Because I Am Mother is a movie of twists, both soft and hard, and my biggest criticism of the film is that it’s ultimately Terminator, but with a much more intellectual leaning with what it wants to explore.
And it’s not just surface level either.
The ideas here are varied and deep.
But the ultimate plot of this movie is that an A.I. wanted to help humans and decided—as you do—that the best way to help them is to kill them, as they are a threat to themselves. So far, so standard—but the cleverness is in the introduction of the next step, right there in the title and the first five minutes, that she is, honestly, planning to help humans as a twisted mother.
And they go for this theme harder than any bargain-bin horror movie imitating the classic of Carrie, Friday the 13th, and, in a less direct way, Psycho. The theme of motherhood here is explored across every dark, curious, and dangerous path it could go with just (sort of) three characters.
But it’s also not exactly that kind of movie. They were right to call this a “thriller,” because no other real genre is right for it. Sci-Fi, yes, horror, sure, but only in implications, some imagery, and one truly chilling moment of silence. This movie isn’t willing to be dragged down to one label.

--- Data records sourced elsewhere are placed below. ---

Q: What does r²SCAN give for Al2 O7 Si1 Sr2 (Cmm2, #35)?
A: The crystallographic density D_x is 3.78 g cm⁻³, the formation energy ΔE_cp relative to the most competing phases is 22 meV atom⁻¹ and the cohesive energy is 6.25 eV atom⁻¹.

Task: estimate the HSE06+D3 result for CuIn3As2Te2 (P-4m2).
Answer: formation energy from the elements -0.30 eV atom⁻¹

Q: What does r²SCAN give for a (11-21)-oriented surface of Ga1 Hf1 Ni1 (P-62m, #189) (no spin)?
A: The surface energy per unit area is 1.97 J m⁻².

Q: What does r²SCAN give for MgBe2N2 (P-3m1)?
A: The net magnetic moment μ is 0.00 μB per atom.

Task: estimate the r2SCAN+rVV10 result for C1 N1 Na1 S1 (Pnma, #62).
Answer: modulus of rigidity 8 GPa and E-modulus 22 GPa

Q: What does r²SCAN give for tetragonal LiMnO2?
A: The crystallographic density D_x is 4.25 g cm⁻³, the formation energy ΔE_cp relative to the most competing phases is 18 meV atom⁻¹ and the cohesive energy is 4.81 eV atom⁻¹.
As measured, LiMnO2 (orthorhombic, Pmmn) has a density of 4.2 g/cm³.

Task: estimate the r²SCAN result for Al1 Pd5 Sc2 (Pbam, #55).
Answer: modulus of rigidity 24.5 GPa and E-modulus 69.6 GPa

Task: estimate the PBEsol+DMFT at 600 K with a fixed double counting, paramagnetic result for As1 Ti1 Zr1 (I4/mmm, #139).
Answer: paramagnetic DMFT band gap 0.0 eV, mass renormalisation factor within DMFT 1.21, linear specific-heat coefficient γ (DMFT, per f.u.) 4.4 mJ/(mol K²), largest equal-time local moment ⟨m_z²⟩^(1/2) from dynamical mean-field theory (DMFT) 1.65 μ_B and DMFT long-time local moment along one axis in the paramagnetic state, maximum over sites 0.20 μ_B

Q: What does r²SCAN give for La1 O11 Ta3 Zr1 (C2221, #20)?
A: The volume is 13.5 A^3/atom.

Task: estimate the r2SCAN+U result for Ba1 Fe2 O5 Y1 (Pmma, #51).
Answer: bulk elastic modulus 141 GPa

Q: What does r²SCAN give for Tc2 W1 Zr1 (Fm-3m, #225)?
A: The crystallographic density D_x is 12.10 g cm⁻³, the formation energy ΔE_cp relative to the most competing phases is -39 meV atom⁻¹, the cohesive energy is 6.85 eV atom⁻¹ and the Fermi-level density of states is 0.28 per eV per atom.

Q: What does r²SCAN give for γ′-TiCo3?
A: The maximum on-site magnetic moment is 1.33 μ_B, the μ_0M_s is 0.71 T and the abs((N_↑ − N_↓)/(N_↑ + N_↓)) at E_F is 93 %.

As I said, there’s a lot of subverting going on here—even if a lot of outcomes are what you expected all along.
I thought the plot was going to stay within the base, but they go outside. I thought they were going to reveal Mother to be a friendly being while the ones outside were not, but she’s both. I Am Mother is usually clever enough to go around where you expect it to go and keeps on doing that with such routine regularity that you just stop guessing.
But they’re not flashy about it. This movie is pragmatic with everything it does. Nothing is wasted. I cannot imagine how many iterations the script went through on this thing to get the mirror shine it has—even what seems like plot holes are not plot holes, just setups without heavy camera focus. From the small numbering on things that’s not obscured, but never seems important until it is, to how Mother seems to take forever to run to certain locations when you’d think she’d be faster, to even the genre-savvy question of “why are there not cameras recording that?” are all answered, paid off, and genius.
It’s not often I call a movie damn near perfect at being what it is, but I Am Mother is that movie. This stunning magnificence deserves viewership and the full theory treatment from the internet for being mostly just a series of conversations and people sneaking around but remains so intricately plotted and constructed that you don’t notice or care.
It’s another slam dunk from our increasingly golden age of media.
The effects are good. The acting is great. The voice acting for Mother is sublime. And the ending somehow unexpected, logical, satisfying, and not the very morbid outcome for our main character that it seemed certain it was going to be, all in one package.
I don’t give stars, but, if I did, I Am Mother would get ten out of ten, five out of five, and two thumbs way up in the air.